All lines of the listing that contain "permittivity" should be shown in full.

[Start of Attachment]

Calculations on the elementary step MoO2I2* + * → MoO2I* + I* on Mo(110) with harmonic transition-state theory on RPBE//rev-vdW-DF2 (remark: it probably has a faster way to split) yield a log10 of the forward rate constant in s⁻¹ (200 °C) of 9.2, a log10 of the forward rate constant in s⁻¹ (300 °C) of 9.8, a log10 of the forward rate constant in s⁻¹ (400 °C) of 10.3 and a log10 of the reaction probability per collision from the gas (300 °C) of 0.0. Calculations on SiHF3* → SiF3* + H* on the Si/Ti-terminated C54-TiSi2(131) surface (lattice parameters a < b < c) with harmonic transition-state theory on optB88-vdW//rev-vdW-DF2 (remark: the same calculation in rev-vdW-DF2 missed its lab check on barriers; no saddle, as the path falls straight to the products) yield a log10 of the forward rate constant in s⁻¹ (200 °C) of 11.2, a log10 of the forward rate constant in s⁻¹ (300 °C) of 11.4, a log10 of the forward rate constant in s⁻¹ (400 °C) of 11.5, a log10 of the backward rate constant in s⁻¹ (300 °C, per site at unit coverages) of 10.5 and a log10 of the reaction probability per collision from the gas (300 °C) of 0.0. Calculations on the surface reaction cyclo[CCH(O)CHCHCHCH](a) → CHCHCHCHCCHO(a) on the Ir(211) facet with harmonic transition-state theory on optB88-vdW//rev-vdW-DF2 (remark: the same calculation in rev-vdW-DF2 missed its lab check on barriers) yield a log10 of the forward rate constant in s⁻¹ (200 °C) of 8.8, a log10 of the forward rate constant in s⁻¹ (300 °C) of 9.7, a log10 of the forward rate constant in s⁻¹ (400 °C) of 10.4 and a log10 of the backward rate constant in s⁻¹ (300 °C) of -0.3. Calculations on the reaction Ru(acac)* + O* → Ru(CH3C(O)CHC(CH2)O)* + OH* on Ru(10-15) (acac: acetylacetonate) with harmonic transition-state theory on r²SCAN+rVV10//rev-vdW-DF2 (remark: the same calculation in rev-vdW-DF2 missed its lab check on barriers) yield a log10 of the forward rate constant in s⁻¹ (200 °C, per site at unit coverages) of -1.4, a log10 of the forward rate constant in s⁻¹ (300 °C, per site at unit coverages) of 1.0, a log10 of the forward rate constant in s⁻¹ (400 °C, per site at unit coverages) of 2.7 and a log10 of the backward rate constant in s⁻¹ (300 °C, per site at unit coverages) of -1.7. Calculations on the reaction RhCp(CO)2* → RhCp(CO)* + CO* on Rh(111) precovered with 12.7 H per nm² (supercell area of 1.57 nm²) with harmonic transition-state theory on optB88-vdW//rev-vdW-DF2 (remark: the same calculation in rev-vdW-DF2 missed its lab check on clean surfaces' barriers; may be too fast, as any rise to the separated fragments isn't counted) yield a log10 of the forward rate constant in s⁻¹ (200 °C) of 11.7, a log10 of the forward rate constant in s⁻¹ (300 °C) of 11.9, a log10 of the forward rate constant in s⁻¹ (400 °C) of 12.1 and a log10 of the reaction probability per collision from the gas (300 °C, if the layer doesn't block it) of 0.0. Calculations on dissociation of adsorbed AlCl2I into adsorbed AlClI and an adsorbed Cl atom on Al-terminated γ-TiAl(110) with harmonic transition-state theory on RPBE//rev-vdW-DF2 yield a log10 of the forward rate constant in s⁻¹ (200 °C) of 10.9, a log10 of the forward rate constant in s⁻¹ (300 °C) of 11.2, a log10 of the forward rate constant in s⁻¹ (400 °C) of 11.5, a log10 of the backward rate constant in s⁻¹ (300 °C, per site at unit coverages) of 11.3 and a log10 of the reaction probability per collision from the gas (300 °C) of 0.0. Calculations on the reaction HCl* → Cl* + H* on Si-terminated tetragonal MoSi2(112) precovered with 8.1 Cl per nm² (supercell area of 1.24 nm²) with harmonic transition-state theory on r²SCAN+rVV10//rev-vdW-DF2 (remark: the same calculation in rev-vdW-DF2 missed its lab check on clean surfaces' barriers; the surface itself rearranges; the layer rearranges into a lower form than its reference; the layer has a lower arrangement that the search missed; counts from the reactant's rearranged layer; the top may be too high, as its layer is in a higher form than the reactant's; may include a further rebuilding of the surface) yield a log10 of the forward rate constant in s⁻¹ (200 °C) of 4.4, a log10 of the forward rate constant in s⁻¹ (300 °C) of 5.6 and a log10 of the forward rate constant in s⁻¹ (400 °C) of 6.4. Calculations on the decomposition of chemisorbed or physisorbed Al(C2H5)F2 to surface-bound Al(C2H5)F and F on Al/Ni-terminated NiAl(110) with harmonic transition-state theory on r²SCAN+rVV10//rev-vdW-DF2 (remark: the same calculation in rev-vdW-DF2 missed its lab check on barriers) yield a log10 of the forward rate constant in s⁻¹ (200 °C) of 4.5, a log10 of the forward rate constant in s⁻¹ (300 °C) of 6.0, a log10 of the forward rate constant in s⁻¹ (400 °C) of 7.1, a log10 of the backward rate constant in s⁻¹ (300 °C, per site at unit coverages) of 12.0 and a log10 of the reaction probability per collision from the gas (300 °C) of 0.0. With harmonic transition-state theory on RPBE//rev-vdW-DF2, we obtain for the surface reaction NH(ads) → H(ads) + N(ads) on Al-terminated Al3Ti(110) a log10 of the forward rate constant in s⁻¹ (200 °C) of 0.1, a log10 of the forward rate constant in s⁻¹ (300 °C) of 2.4, a log10 of the forward rate constant in s⁻¹ (400 °C) of 4.0 and a log10 of the backward rate constant in s⁻¹ (300 °C, per site at unit coverages) of 6.5. With harmonic transition-state theory on RPBE//rev-vdW-DF2, we obtain for the surface step CH3CN* + O* → CH2CN* + OH* on the (0001) face of cobalt a log10 of the forward rate constant in s⁻¹ (200 °C, per site at unit coverages) of -0.7, a log10 of the forward rate constant in s⁻¹ (300 °C, per site at unit coverages) of 1.7, a log10 of the forward rate constant in s⁻¹ (400 °C, per site at unit coverages) of 3.3 and a log10 of the backward rate constant in s⁻¹ (300 °C, per site at unit coverages) of 7.9. With harmonic transition-state theory on rev-vdW-DF2, we obtain for the reaction Mo((CH3)3CN)2(N(CH3)2)2* → Mo((CH3)3CN)2(N(CH3)2)* + N(CH3)2* on Mo/N-terminated β-Mo2N(001) (remark: this method missed its lab check on barriers; the program warned about an electronic state) a log10 of the forward rate constant in s⁻¹ (200 °C) of 5.7, a log10 of the forward rate constant in s⁻¹ (300 °C) of 7.1, a log10 of the forward rate constant in s⁻¹ (400 °C) of 8.1, a log10 of the backward rate constant in s⁻¹ (300 °C, per site at unit coverages) of 4.7 and a log10 of the reaction probability per collision from the gas (300 °C) of 0.0.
PBEsol+D3 run on Cs2MgH4 (I4/mmm), under biaxial strain of -2.4% in the (100) plane finished: calculated smallest valence-to-conduction band gap at the same k-point = 3.160 eV
PET-OMat-S (machine-learned potential) run on fluorite CaF2, under biaxial strain of +2% in the (110) plane finished: directionally averaged lattice thermal conductivity κL at 300 K = 4.994 W/m-K, average κL at 300 K (isotopically pure) = 5.005 W/m-K; vs experiment: unstrained CaF2 (Fm-3m): thermal conductivity 9.7 W/(m K)
HISS+SOC run on TiZrSnSe6 (R3), at the lattice parameters of HfZrSnSe6 finished: calculated smallest valence-to-conduction band gap at the same k-point = 1.274 eV
r2SCAN meta-GGA run on Ni2Bi (Fd-3m) finished: ρ_calc = 11.70 g/cm^3, mean nearest-neighbour distance = 2.686 Å, a-axis length = 7.183 Å, mean distance between the bismuth site and the 16 closest atoms = 3.011 Å
HSE06 hybrid DFT run on NdNiSi3 (I4mm) finished: net magnetic moment μ = 0.67 Bohr magnetons per atom
TPSS run on MnNi2Al (Fm-3m) finished: atomic volume = 11.8 Å3/atom
PET-MAD-S 1.6 (machine-learned potential) run on KZrF5 (Immm) finished: atomic volume = 20.1 Å3/atom; vs experiment: KZrF5 (P-1): volume 13.64 Å³/atom (293 K, diffraction)
r2SCAN meta-GGA run on CsAgCl2 (P4/nmm) finished: formation energy = -1.46 eV atom⁻¹
DFT (PBEsol) run on wurtzite CdSe, +2% (10-10) biaxial strain, out-of-plane dimension fixed finished: lowest q = 0 optical phonon frequency ν_opt (minus sign if imaginary) = 36.76 cm⁻¹
PET-MAD-S 1.6+D3(BJ) (machine-learned potential) run on BSF (Amm2) (remark: without LO-TO splitting) finished: highest Γ-point phonon frequency = 1337 cm⁻¹
PET-OMat-S (machine-learned potential) run on MgZn3O4 (P-4m2), under biaxial strain of +2% in the (001) plane finished: elastic strain energy = 3.304 meV atom⁻¹, average in-plane stress (tensile positive) = 2.143 GPa
BEEF-vdW run on InGa2B2P5 (R3m) finished: formation energy = -0.04 eV atom⁻¹
DFT (PBEsol) run on BaSrMg2SiGe (Imm2) finished: atomic volume = 26.5 Å3/atom
DFT (PBEsol) run on Ca2Mg3Pd2 (C2/m) finished: formation energy = -0.51 eV atom⁻¹
DFT (PBEsol) run on AlNbO4 (P2/c) finished: bulk modulus = 211 GPa
r2SCAN meta-GGA run on Ru3As7P5 (P1), +3% uniaxial strain along [010], other dimensions held (remark: doubtful) finished: static k value = 22.1
HSE06 hybrid DFT run on wolframite-type ScNbO4, +2% uniaxial deformation along [001], cell otherwise fixed finished: calculated band gap Eg = 5.07 eV; vs experiment: unstrained ScNbO4 (monoclinic wolframite-type, P2/c): band gap 4.8 eV (powder, UV-vis diffuse reflectance)
DFT (PBEsol) run on Lu2Ir3Ga (R-3m) finished: electronic density of states near the Fermi level (within about 0.2 eV) = 0.573 states/eV per atom, G_VRH = 76.96 GPa, Young's modulus E in the Hill approximation = 203.4 GPa, second-order elastic constant C11 = 326.9 GPa, second-order elastic constant C12 = 115.8 GPa, second-order elastic constant C13 = 127.8 GPa
r2SCAN meta-GGA run on KAgAcScSe4 (P2/m) finished: ρ_calc = 5.546 g/cm^3, mean nearest-neighbour distance = 2.892 Å, a-axis length = 7.358 Å, b = 4.230 Å, unit cell dimension c = 7.553 Å, cell angle beta (conventional cell) = 110.6 deg
DFT (PBEsol) run on InGa2AlO6 (R-3) finished: static k value = 13.6
DFT (PBEsol) run on CdTi2C (R3m) finished: formation energy = -0.60 eV atom⁻¹
DFT-LDA run on PoTe3Cl4 (Cm) (remark: doubtful: it relaxed to a cell whose proportions differ from the given one's by over 8%) finished: formation energy = -0.49 eV atom⁻¹
SCAN+rVV10 run on BeCu2 (I4/mmm) finished: atomic volume = 9.9 Å3/atom
PBEsol+DMFT run on ScCo2CSi (Fmm2) finished: largest long-lived d-shell local moment in the paramagnetic state = 0.141 μ_B, largest instantaneous d-shell magnetic moment = 1.403 μ_B, quasiparticle mass enhancement = 1.230
DFT (PBEsol) run on Li3SbSe2Te2 (Cmm2) (remark: doubtful) finished: static k value = 6.2
GAM run on Na2AgNbO4 (I-42m) finished: bulk modulus = 48 GPa
DFT (PBEsol) run on NbCoGa2 (P4/mmm), uniaxial strain ∥ [100]: -3% (remark: without LO-TO splitting) finished: highest Γ-point phonon frequency = 258 cm⁻¹
r2SCAN meta-GGA run on YSc4InN6 (P3m1) finished: calculated smallest valence-to-conduction band gap at the same k-point = 1.516 eV
r2SCAN meta-GGA run on KNaBaSn (F-43m) finished: effective mass of electrons = 0.35 m₀
r2SCAN meta-GGA run on YScAl2N4 (R3m), under biaxial strain of -0.8% in the (10-10) plane finished: elastic strain energy = 2.060 meV atom⁻¹, average in-plane stress (tensile positive) = -3.697 GPa
MACE-MPA-0+D3(BJ) (machine-learned potential) run on kesterite-type Cu2ZnGeS4, under biaxial strain of +1.5% in the (110) plane finished: lowest q = 0 optical phonon frequency ν_opt (minus sign if imaginary) = 77.55 cm⁻¹
WC run on KRbNa2S2 (P4mm) finished: mh* (harmonic average over directions) = 1.384 m₀, G_VRH = 12.88 GPa, Young's modulus E in the Hill approximation = 32.91 GPa, second-order elastic constant C11 = 46.66 GPa, second-order elastic constant C12 = 6.68 GPa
SnCrO5 (Pm)
functional: DFT-PBEsol
remark: doubtful
CBM effective mass: 0.84 m_0

AsGa4AlN6 (P3m1)
functional: PET-MAD-S 1.6 (machine-learned potential)
volume: 11.9 Å3/atom

Mg8S7Se (P3m1)
functional: DFT-PBE
calculated bandgap energy: 2.61 eV

ScInO3 (R3c), +2% equibiaxial strain in (0001)
functional: DFT-PBEsol
cell length a: 5.509 Å
c-axis length: 14.12 Å
mass per unit volume: 5.577 g/cm³
nearest-neighbor distance averaged over all atoms: 2.093 Å
d_min(O–first shell): 2.079 Å
longest O–neighbour distance in the first coordination sphere: 2.287 Å

WSeTe, nanosheet, uniaxially strained in-plane by +2%, normal to a shortest lattice vector, remaining dimensions unchanged
functional: DFT-PBEsol
E_vac − E_CBM: 3.57 eV

zincblende BP, +1.5% equibiaxial strain in (001)
functional: GW (G0W0 from PBEsol)
calculated direct gap E_g,dir: 4.044 eV
expt.: BP (F-43m): smallest direct gap 4.25 eV (film, photo- and electroreflectance)

HfSi5C6 (P3m1)
functional: DFT-PBEsol
CBM effective mass: 0.93 m_0

hexagonal ZnSe, biaxially strained by +2% in the (0001) plane, cell otherwise fixed
functional: DFT-PBE
energy difference ΔE with respect to the unstrained lattice: 7.100 meV atom⁻¹
avg. in-plane stress (+ = tension): 2.479 GPa

ordered Sn0.25Si0.75 (Fmm2), -0.75% equibiaxial strain in (010)
functional: SevenNet-l3i5 (machine-learned potential)
volume: 24.8 Å3/atom

In2GaN3 (P3m1)
functional: GFN1-xTB (tight binding)
volume: 15.7 Å3/atom

La2Si2O7 (Fd-3m), -1.6% uniaxial strain parallel to [001]
functional: DFT-PBE
calculated direct gap E_g,dir: 3.791 eV

LaScB2Se6 (R-3)
functional: MACE-MPA-0 (machine-learned potential)
bulk modulus B: 51 GPa

LaScO3 (P3m1), on the lattice of LaLuO3
functional: GW (G0W0 from PBE)
calculated direct gap E_g,dir: 5.358 eV
expt.: unstrained LaScO3 (Pnma): band gap 6.0 eV (onset of optical conductivity)

Ba3HgCrO6 (C2/c)
functional: PBE+U
cell length a: 10.08 Å
b: 10.19 Å
c-axis length: 7.034 Å
lattice parameter β (conventional cell): 91.90 degrees

TaVS5 (I4mm)
functional: AM05
remark: doubtful: it includes the strain energy of another functional's geometry
formation energy per atom: -0.42 eV/atom

cristobalite-type GeO2 (P41212)
functional: DFT-PBEsol
wavenumber of the lowest-lying optical phonon at the Brillouin zone centre (negative if imaginary): 71.29 cm^-1
mean high-frequency relative permittivity: 2.960
directionally averaged long-wavelength refractive index: 1.720
birefringence (n_e − n_o): -0.008
expt.: GeO2 (P42/mnm): electronic permittivity 4.4 (along c); GeO2 (hexagonal, P3121): size of the birefringence 0.04; GeO2 (quartz, P3121): refractive index 1.735

LiBiO3 (R-3)
functional: r2SCAN+D4
volume: 12.2 Å3/atom

SnSi2O6 (C2)
functional: PET-OMat-S (machine-learned potential)
volume: 14.9 Å3/atom

Pb3S2Se (I4/mmm)
functional: PBE0@PBE
calculated bandgap energy: 1.15 eV

SnSeTe (P3m1)
functional: PBE+D3(BJ)
cell length a: 4.120 Å
c-axis length: 5.494 Å
mass per unit volume: 6.688 g/cm³
nearest-neighbor distance averaged over all atoms: 2.892 Å
d_min(Te–first shell): 2.968 Å
longest Te–neighbour distance in the first coordination sphere: 3.201 Å

TiNb2TaO8 (Pm)
functional: DFT-PBE
average DOS within approximately ±0.4 eV of the Fermi level: 0.492 states/eV per atom
spin polarisation of the electronic states near the Fermi level: 11.71 %
maximum spin magnetic moment on a single atom: 0.221 μB

NiAs-type PdSb, initial symmetry P63/mmc
functional: PET-OMat-S (machine-learned potential)
formation energy per atom: -0.42 eV/atom

RuCo4Si10 (C2/m), +1.5% uniaxial strain along [010], other dimensions held
functional: DFT-PBE
average DOS within approximately ±0.4 eV of the Fermi level: 0.353 states/eV per atom
energy difference ΔE with respect to the unstrained lattice: 2.464 meV atom⁻¹
axial stress under uniaxial loading (tensile positive): 3.977 GPa

Al4C2Si (R3m)
functional: DFT-PBE
formation energy per atom: 0.18 eV/atom

NbMoRu2 (P4/mmm), +0.75% equibiaxial strain in (100)
functional: PET-OMAD-S (machine-learned potential)
wavenumber of the lowest-lying optical phonon at the Brillouin zone centre (negative if imaginary): 92.79 cm^-1

In2GaAlN4 (Pm), +1% uniaxial strain parallel to [010]
functional: DFT (r2SCAN)
longest Al–neighbour distance in the first coordination sphere: 1.992 Å
average lateral strain: -0.272 %

Pd3Sn (P-6m2), +2.4% biaxial strain in the (0001) plane
functional: revTPSS
average DOS within approximately ±0.2 eV of the Fermi level: 0.678 states/eV per atom
Fermi velocity averaged over the Fermi surface: 3.984 10⁵ m/s

Ti4AlCN4 (R3m)
functional: SCAN
average DOS within approximately ±0.2 eV of the Fermi level: 0.305 states/eV per atom

Li3Al2 (R-3m), +1.2% equibiaxial strain in (11-20)
functional: DFT-PBE
volume: 16.5 Å3/atom

GaTaS2Se2 (P2/m)
functional: DFT-PBEsol
average DOS within approximately ±0.2 eV of the Fermi level: 0.212 states/eV per atom

Cu6FeGeS8 (F-43m), at p = 20 GPa
functional: PET-OMat-S (machine-learned potential)
volume: 15.1 Å3/atom

Co3Cu4Pt (P3m1), +1.6% equibiaxial strain in (0001)
functional: EAM (force field)
volume: 12.0 Å3/atom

{"compound": "PdZn8", "space_group": "I4/mmm", "method": "PBEsol", "density of states within about 0.2 eV of the Fermi level [states/eV per atom]": 0.233, "shear modulus (Hill average) [GPa]": 30.67, "Young's modulus (Hill average) [GPa]": 84.20, "elastic constant C11 [GPa]": 163.8, "elastic constant C12 [GPa]": 68.50, "elastic constant C13 [GPa]": 96.09}
{"compound": "Ba2SrAu6", "space_group": "P6/mmm", "method": "HISS", "density of states within about 0.2 eV of the Fermi level [states/eV per atom]": 0.270}
{"compound": "(10-11)-oriented FeRh4Si2 surface", "space_group": "R-3m", "system": "3.5 Å thick film", "method": "HSE06", "density of states within about 0.2 eV of the Fermi level [states/eV per atom]": 0.362, "largest spin moment on one atom [μB]": 3.553}
{"compound": "V5Cr4", "space_group": "I4/mmm", "system": "(110) surface, 12.3 Å film", "method": "PBEsol", "density of states within about 0.2 eV of the Fermi level [states/eV per atom]": 1.042}
{"compound": "Ge2ScY2", "space_group": "P4/mbm", "method": "HSE06", "density of states within about 0.2 eV of the Fermi level [states/eV per atom]": 0.570}
{"compound": "eta-Mn3N2", "space_group": "I4/mmm", "system": "(110) surface, 7.9 Å film", "method": "HSEsol", "remark": "not the ground state", "density of states within about 0.2 eV of the Fermi level [states/eV per atom]": 0.296, "spin polarisation near the Fermi level [%]": -0.17, "largest spin moment on one atom [μB]": 3.985}
{"compound": "InBi3Te4", "space_group": "I4/mmm", "system": "(100) surface, 12.8 Å film", "method": "PBEsol", "remark": "doubtful", "density of states within about 0.2 eV of the Fermi level [states/eV per atom]": 0.492}
{"compound": "(110)-oriented CrHf2In surface", "space_group": "P4/mmm", "system": "6.9 Å thick film", "method": "HSE06", "density of states within about 0.2 eV of the Fermi level [states/eV per atom]": 0.426, "spin polarisation near the Fermi level [%]": -27.02, "largest spin moment on one atom [μB]": 3.495}
{"compound": "(100)-oriented Au2BaBiSb surface", "space_group": "P4/nmm", "system": "9.9 Å thick film", "method": "r2SCAN", "density of states within about 0.2 eV of the Fermi level [states/eV per atom]": 0.339}
{"compound": "Co2CuSn4", "space_group": "R-3m", "method": "vdW-DF-C09", "density of states within about 0.2 eV of the Fermi level [states/eV per atom]": 0.569}
{"compound": "(110)-oriented CoRuTaZn surface", "space_group": "F-43m", "system": "8.5 Å thick film", "method": "BLYP", "density of states within about 0.2 eV of the Fermi level [states/eV per atom]": 0.633}
{"compound": "CoV", "system": "(110) film, about 10 Å thick, with Ru for the outermost Co", "method": "HSE06", "density of states within about 0.2 eV of the Fermi level [states/eV per atom]": 0.455, "spin polarisation near the Fermi level [%]": 19.43, "largest spin moment on one atom [μB]": 1.821}
{"compound": "(10-10)-oriented AuGaPd2Sc4 surface", "space_group": "R-3m", "system": "4.0 Å thick film", "method": "r2SCAN", "density of states within about 0.2 eV of the Fermi level [states/eV per atom]": 0.945}
{"compound": "MgHfSb", "space_group": "P4/nmm", "system": "(001) surface, 14.7 Å film", "method": "PBEsol+SOC", "density of states within about 0.2 eV of the Fermi level [states/eV per atom]": 0.330}
{"compound": "Se4SnZr", "space_group": "C2/m", "system": "two-dimensional structure, 2-layer", "method": "r²SCAN+rVV10", "density of states within about 0.2 eV of the Fermi level [states/eV per atom]": 0.170}
{"compound": "(100)-oriented Cu5GePt2 surface", "space_group": "Pbam", "system": "10.5 Å thick film", "method": "PBEsol", "density of states within about 0.2 eV of the Fermi level [states/eV per atom]": 0.328}
{"compound": "ScSiZr", "space_group": "P4/nmm", "method": "HSE06", "density of states within about 0.2 eV of the Fermi level [states/eV per atom]": 0.443}
{"compound": "LaPt", "space_group": "Fm-3m", "system": "(110) surface, 8.4 Å film", "method": "vdW-DF-cx", "density of states within about 0.2 eV of the Fermi level [states/eV per atom]": 0.668}
{"compound": "SrIn2Bi", "system": "(100) film, about 10 Å thick (on the ordered crystal's own axes)", "method": "HSE06", "remark": "doubtful", "density of states within about 0.2 eV of the Fermi level [states/eV per atom]": 0.377}
{"compound": "(110)-oriented CrN5Ti4 surface", "space_group": "I4/mmm", "system": "8.4 Å thick film", "method": "LDA", "remark": "not the ground state", "density of states within about 0.2 eV of the Fermi level [states/eV per atom]": 0.372, "spin polarisation near the Fermi level [%]": -8.46, "largest spin moment on one atom [μB]": 3.386}
{"compound": "Nb2W", "space_group": "I4/mmm", "system": "(001) surface, 4.9 Å film", "method": "LDA", "remark": "doubtful", "density of states within about 0.2 eV of the Fermi level [states/eV per atom]": 1.128}
{"compound": "(11-20)-oriented CGeV2 surface", "space_group": "P6_3/mmc", "system": "4.5 Å thick film", "method": "HSE06", "density of states within about 0.2 eV of the Fermi level [states/eV per atom]": 0.414}
{"compound": "IPSrZr", "space_group": "R3m", "method": "HSE06", "density of states within about 0.2 eV of the Fermi level [states/eV per atom]": 0.255, "mean Fermi velocity [10⁵ m/s]": 1.824}
{"compound": "WRu2Ga", "space_group": "P4/mmm", "system": "(110) surface, 8.4 Å film", "method": "HSE06", "density of states within about 0.2 eV of the Fermi level [states/eV per atom]": 0.520}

[End of Attachment]

**Response area:**
mean high-frequency relative permittivity: 2.960
expt.: GeO2 (P42/mnm): electronic permittivity 4.4 (along c); GeO2 (hexagonal, P3121): size of the birefringence 0.04; GeO2 (quartz, P3121): refractive index 1.735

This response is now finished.